Frank put his head down on the desk nine minutes ago. He’s always tired at school. With good reason. He needs more sleep, isn’t a morning person, is a teenager, and so on.
Earlier today, my administrator stopped by. I wonder what he would make of class going on while Frank had his head down. He’s a fair guy, and probably would have asked me. He might even have expected me to have a good answer. I think I do.
I have long been told that twenty minutes is the optimum time for a nap that restores us and I believe it.
Ours is an hour-long class and most of that time students read and write on their own. I lecture to the group as little as possible because that doesn’t fit my model of how learning happens best for readers and writers.

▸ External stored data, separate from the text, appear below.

Simulation summary

1. AlTa2Nb4 (C2/m): DFT (PBEsol) volume per atom 17 Å^3/atom
2. AlPTe2Se2 (P1): DFT (PBEsol) E_f -0.2 eV/atom
3. Y6AsBi3Sb2 (C2), +3% uniaxial strain along [100], other dimensions held: TASK electronic density of states near the Fermi level (within about 0.4 eV) 0.070 states/eV per atom
4. Pb2ZnO2Cl2 (C2/m): rev-vdW-DF2 hole effective mass (harmonic mean over directions) 1.042 m₀
5. AlB3As4 (R3m): hybrid DFT (HSE06) calculated energy gap 0.7 eV
6. Ba2MgMoO6 (Fm-3m): PBE0 calculated energy gap 4.2 eV [experiment: band gap = 2.7 eV (powder, diffuse reflectance)]
7. Ta2TiMoSi4 (Pmm2), +1% uniaxial strain along [010]: DFT (r2SCAN) volume per atom 15 Å^3/atom
8. Ba4Sn2Sb5 (P2/m): DFT (r2SCAN) crystallographic density D_x 5.811 g cm⁻³, mean nearest-neighbour distance 3.174 Å, lattice parameter a 8.094 Å, b 5.121 Å, length of lattice vector c 9.668 Å, cell angle beta (conventional cell) 95.63 degrees
9. MgVF6 (P4/mmm), P4/mmm order with 67% unlike pairs: DFT (PBEsol) largest atomic spin magnetic moment 0.939 μ_B, energy relative to the ordered Fm-3m structure 32.64 meV/atom
10. RuFeCoGa (P-42m): DFT (PBEsol) E_f -0.2 eV/atom
11. Ti3SiC (Cmcm): hybrid DFT (HSE06) volume per atom 13 Å^3/atom
12. Sr4Cd5La (P4/mmm): DFT (r2SCAN) volume per atom 32 Å^3/atom
13. Ta7Ni6 (R-3m): DFT (PBEsol) lowest Γ-point phonon frequency excluding acoustic modes (imaginary reported as negative) 71.99 cm⁻¹
14. Rb2CdSnTe4 (I-42m): DFT (PBEsol) average electron effective mass 0.30 m₀
15. Y2Ga2Ge2N (I4/mmm), on the lattice of Y2Sc2Ge2N: DFT (r2SCAN) calculated energy gap 0.0 eV
16. Cs2SH2Br4 (I4/mmm): hybrid DFT (HSE06) crystallographic density D_x 3.385 g cm⁻³, mean nearest-neighbour distance 2.468 Å, lattice parameter a 7.614 Å, length of lattice vector c 10.48 Å, mean distance between the H site and its first-shell neighbors 1.627 Å
17. BaLaFeRuO6 (P-42_1m): SevenNet-0 (machine-learned potential) volume per atom 13 Å^3/atom
18. CdPt4PdSb (P4/mmm): PBEsol+DMFT calculated energy gap 0.0 eV
19. TlRbLi2TeSe (Pm), +3% biaxial strain in the (001) plane: HSEsol calculated energy gap 1.9 eV
20. NbSn (I4/mmm), +0.8% uniaxial strain along [001]: PBEsol+DMFT largest paramagnetic-state d-shell local moment at long times 0.135 μ_B, largest instantaneous d-shell magnetic moment 1.731 μ_B, quasiparticle mass renormalisation 1.122
21. GdIrC2 (Pnma): PBE+U E_f 0.1 eV/atom
22. α-TiAu: vdW-DF calculated energy gap 0.0 eV
23. CSe2 (P4_2/mnm): DFT (r2SCAN) calculated smallest direct gap 2.497 eV
24. Cd5Hg3S8 (P3m1), P3m1 order with 12% unlike pairs: Stillinger-Weber (force field) volume per atom 25 Å^3/atom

In a perfect world, I would give Frank twenty minutes to nap, wake him gently and return him to reading or writing. It’s not a perfect world. I can afford only about ten minutes, but when I get up after ten minutes I’m just angry. Fifteen minutes is the best I can do for Frank and more than my administrators would probably prefer. Oh well.
It’s thirteen minutes since Frank put his head down. In two more I will set this piece of writing on his desk and gently rouse him. He’s a good guy and will probably read it. He may smile at me renaming him Frank and my bet is that he’ll get some of my message.

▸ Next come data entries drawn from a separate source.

At the HSE06 hybrid DFT level, AgAuGa₄ (P4/mmm) shows a volume of 19.5 A^3/atom.

According to r2SCAN meta-GGA, BeMgCd₂Te₄ (P4̄2m) (under biaxial strain of -1.6% in the (001) plane) has a volume of 31.0 A^3/atom.

At the HSE06 hybrid DFT level, Nb₂Ni (I4/mcm) (under biaxial strain of +2.4% in the (100) plane) shows a volume of 15.7 A^3/atom.

According to rVV10, SrHgAsI (R3̄m) has a volume of 33.6 A^3/atom.

According to SG4, LuRhH6 (R-3m) has a volume of 7.5 A^3/atom.

At the r2SCAN meta-GGA level, BaPdInAl (R3m) shows a volume of 27.3 A^3/atom.

According to PET-OMat-S (machine-learned potential), Ni₂CuMg₃ (P3̄m1) has a volume of 14.5 A^3/atom.

At the HSE06 hybrid DFT level, Nb2VN3 (Amm2) shows a volume of 9.9 A^3/atom.

According to MS1, MgBeGe₂P₄ (I4̄) has a volume of 19.7 A^3/atom.

At the DFT (PBEsol) level, VPdSi (P63/mmc) shows a volume of 13.4 A^3/atom.

According to HSE06 hybrid DFT, YRuIrGa₂ (I4̄m2) has a volume of 17.8 A^3/atom.

At the HSE03 level, HfW₂N (Cmmm) shows a volume of 14.6 A^3/atom.

Experiment gives unstrained CdS (P63mc) a volume of 25.12 Å³/atom (diffraction). At the DFT (PBEsol) level, hexagonal CdS (under biaxial strain of +0.5% in the (112̄0) plane) shows a volume of 24.9 A^3/atom.

In experiments on Hf3N4 (I-43d), the volume is 10.75 Å³/atom (diffraction). According to r2SCAN-L, Hf₃N₄ (C2/m) has a volume of 13.1 A^3/atom.

Measurements on unstrained Si3N4 (P63/m) find a volume of 10.39 Å³/atom (150 K, diffraction). At the DFT (PBEsol) level, γ-Si₃N₄ (Fd3̄m) (+3% uniaxial deformation along [111]) shows a volume of 8.5 A^3/atom.

At the BEEF-vdW level, TaNbNi6 (Cmmm) shows a volume of 12.5 A^3/atom.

I hope he notices that I respect his sleepiness and don’t take it as an attack on me. I hope he feels that my gently waking him is no attack on him.
We can spare fifteen minutes from the class for him to take care of himself, right? Of course we can. He’ll be a better learner for the rest and will know more about me for the experience. Who knows, he might even know more about himself after reading this and that might be enough to get him writing again.